Re: [RFC][PATCH 0/5] select_idle_sibling() wreckage

From: Mel Gorman
Date: Mon Jan 04 2021 - 10:41:43 EST


On Wed, Dec 23, 2020 at 02:23:41PM +0100, Vincent Guittot wrote:
> > Tests are still running on my side but early results shows perf
> > regression for hackbench
>
> Few more results before being off:
> On small embedded system, the problem seems to be mainly a matter of
> setting the right number of loops.
>
> On large smt system, The system on which I usually run my tests if
> off for now so i haven't been able to finalize tests yet but the
> problem might be that we don't loop all core anymore with this
> patchset compare to current algorithm
>

Tests ran over the holidays and are available at http://www.skynet.ie/~mel/postings/peterz-20210104/dashboard.html

I am thrawling through the data but by and large the two main
observations I've had so far are

1. The last patch seems the most problematic and the most likely to make
a large change, particularly to hackbench.

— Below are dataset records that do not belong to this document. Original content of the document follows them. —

Simulation summary

According to RPBE, Sc4In3N7 in C2/m has a calculated largest spacing between adjacent energy levels near the Fermi level of 1.453 eV and a calculated occupied-unoccupied gap of 1.453 eV.
According to MACE-MPA-0 (machine-learned potential), MoGeSi in Cmmm has an E_f of -0.30 eV/atom.
At the DFT (r2SCAN) level, the β-MoGe2(101) surface in I4/mmm (t_film = 6.2 Å) (remark: doubtful: it includes the strain energy of another functional's geometry) shows a surface formation energy of 1.73 J/m^2.
According to DFT (PBEsol), a (001) slab of CoPd (~9 Å thick ({311} of the parent cubic lattice), outermost Pd replaced by Pt) has a work function Φ of 5.39 eV.
At the AM05 level, ZnCd4S4Te in I-4m2 shows an E_f of -0.54 eV/atom.
According to DFT (PBE), the SnSiGe2(11-20) surface in R3m (4.1-Å-thick slab passivated with hydrogen) has an electron affinity χ of 2.87 eV.
According to vdW-DF-C09, oxygen on the nitrogen site (O_N) (site 5 of 8) in GeSi2N4 in Pm (1 of 16 replaced) (remark: doubtful: it includes the strain energy of another functional's geometry) has a substitutional energy of 0.10 eV.
According to PBE+D3, the LaB12(001) surface in Fm-3m (t_film = 7.6 Å) has a surface formation energy of 3.71 J/m^2.
According to PET-MAD-S 1.6 (machine-learned potential), AlGa7As4Sb4 in Pm has a bulk elastic modulus of 57 GPa.
At the DFT (PBEsol) level, the TiNbCN(110) surface in P4/mmm (t_film = 6.6 Å) shows a density of states N(E) averaged over approximately EF ± 0.2 eV of 0.406 states/eV per atom.
According to PET-OMat-S (machine-learned potential), tetragonal BaNi2As2 has an E_f of -0.64 eV/atom.
At the DFT (PBEsol) level, the NaAgO(110) surface in I4/mmm (t_film = 6.6 Å) shows an E_vac − E_VBM of 3.98 eV.
At the SevenNet-l3i5 (machine-learned potential) level, In2Sc2GaAlN6 in Cm shows a mean atomic volume of 13.8 Å^3/atom.
At the DFT (r2SCAN) level, A-type Lu2O3 shows a harmonic average of the effective mass of holes over crystal directions of 0.938 mₑ and a maximum zone-centre phonon frequency ω_max of the modelled cell of 627.3 1/cm.
At the DFT (r2SCAN) level, the Mg4ZnO5(100) surface in C2/m (t_film = 17.2 Å) shows an electron affinity χ of 3.83 eV.
According to DFT (PBEsol), the In4GaAlN6(010) surface in Cm (t_film = 10.2 Å) has an electron affinity χ of 4.55 eV.
At the DFT (PBEsol) level, the CrNbO4(100) surface in I-4m2 (t_film = 5.8 Å) shows a work function Φ of 4.43 eV.
According to HSE03, the (110) surface of zinc-blende AlP in F-43m (9.7 Å film) has a calculated band gap of 1.57 eV. Measurements on bulk AlP (F-43m) find a band gap of 2.49 eV (300 K, indirect).
At the PBE+D3(BJ) level, neutral aluminum on the gallium site (Al_Ga) (next to 3 As and 1 P) in Ga2AlP2As in P3m1 (relative to the pure elements, supercell of 24 atoms) shows an E_f of -0.27 eV.
At the PBE+D3(BJ) level, CuAu-ordered InGaSb2 in P-4m2 shows a calculated band gap of 0.00 eV. In experiments on Ga0.5In0.5Sb (alloy, F-43m), the band gap is 0.34 eV.
According to DFT (PBEsol), SnGe in Imm2 has a calculated band gap of 0.00 eV.
At the DFT (PBEsol) level, Si3GeC2 in P21 shows a mean atomic volume of 14.3 Å^3/atom.
According to DFT (PBEsol), neutral silicon on the zinc site (Si_Zn) in Sc2ZnSiO6 in P21/c (relative to the pure elements, supercell of 40 atoms) has an E_f of 3.06 eV.
According to PBE0@PBE, a free-standing 2D crystal of SnGeSe2 in Pmc21 (1-layer slab) has a calculated minimum vertical band gap of 2.339 eV.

| Crystal | Symmetry | Case | Theory | Result |
|---|---|---|---|---|
| CoPt2Cu4 (010) | No. 71 | 3.6 Å thick film | DFT-r2SCAN | work function 4.76 eV |
| YSc3In2N6 | No. 164 | neutral In vacancy, 36-atom host supercell, chemical potentials taken from the elemental phases | r²SCAN+D3(BJ)-ATM | formation energy E_f 5.92 eV |
| Sr2Pt4Si3 (100) | No. 119 | 6.2 Å thick film | DFT-HSE06 | N(E) within ~0.2 eV of EF 0.487 states/eV per atom |
| Ge2SbTe4 (110) | No. 12 | 3.9 Å thick film | DFT (LDA) | N(E) within ~0.2 eV of EF 0.588 states/eV per atom |
| Ti3CuAl2 | No. 10 | neutral antisite Al on the Cu sublattice, 24-atom host supercell, chemical potentials taken from the elemental phases | PET-MAD-S 1.6 (machine-learned potential) | formation energy E_f -0.83 eV |
| BaAgI3 | C2/m | - | DFT-PBEsol | cell length a 14.71 Å; b 10.45 Å; unit cell dimension c 5.079 Å |
| RuCo4Ni3 | No. 47 | neutral antisite Co on the Ru sublattice, supercell of 32 atoms | DFT-r2SCAN | N(E) within ~0.4 eV of EF 0.879 states/eV per atom; degree of spin polarisation around EF -58.91 %; net spin magnetic moment per cell 45.79 Bohr magnetons; largest atomic spin magnetic moment 2.046 Bohr magnetons |
| ordered Zr0.5Ti0.5MoC2 (010) | No. 12 | 7.7 Å thick film | v2-sregTM | work function 3.81 eV |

{"formula": "SrCa2Bi2", "sg": "P-3m1", "xc": "r2SCAN", "density [g/cm^3]": 5.09, "E_hull (compound itself excluded from the hull) [meV atom⁻¹]": -22, "atomisation energy per atom [eV atom⁻¹]": 3.20}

For example;
http://www.skynet.ie/~mel/postings/peterz-20210104/scheduler-unbound/bing2/index.html#hackbench-thread-pipes

The idle cpu cutoff is reasonably effective even though it triggers a
lot of false positives meaning that it may be better to treat that in
isolation

2. The cost accounting one had variable impact. Generally it was small
gains and losses but tbench for low client counts is an exception as
low thread counts say variable impact. Some big losses although EPYC1
is a counter-example (toto in the dashboard)

The second issue might be responsible for the first issue, not sure.
However, it does not suprise me that properly accounting would have an
impact on the SMT depth search and likely needs tweaking.

--
Mel Gorman
SUSE Labs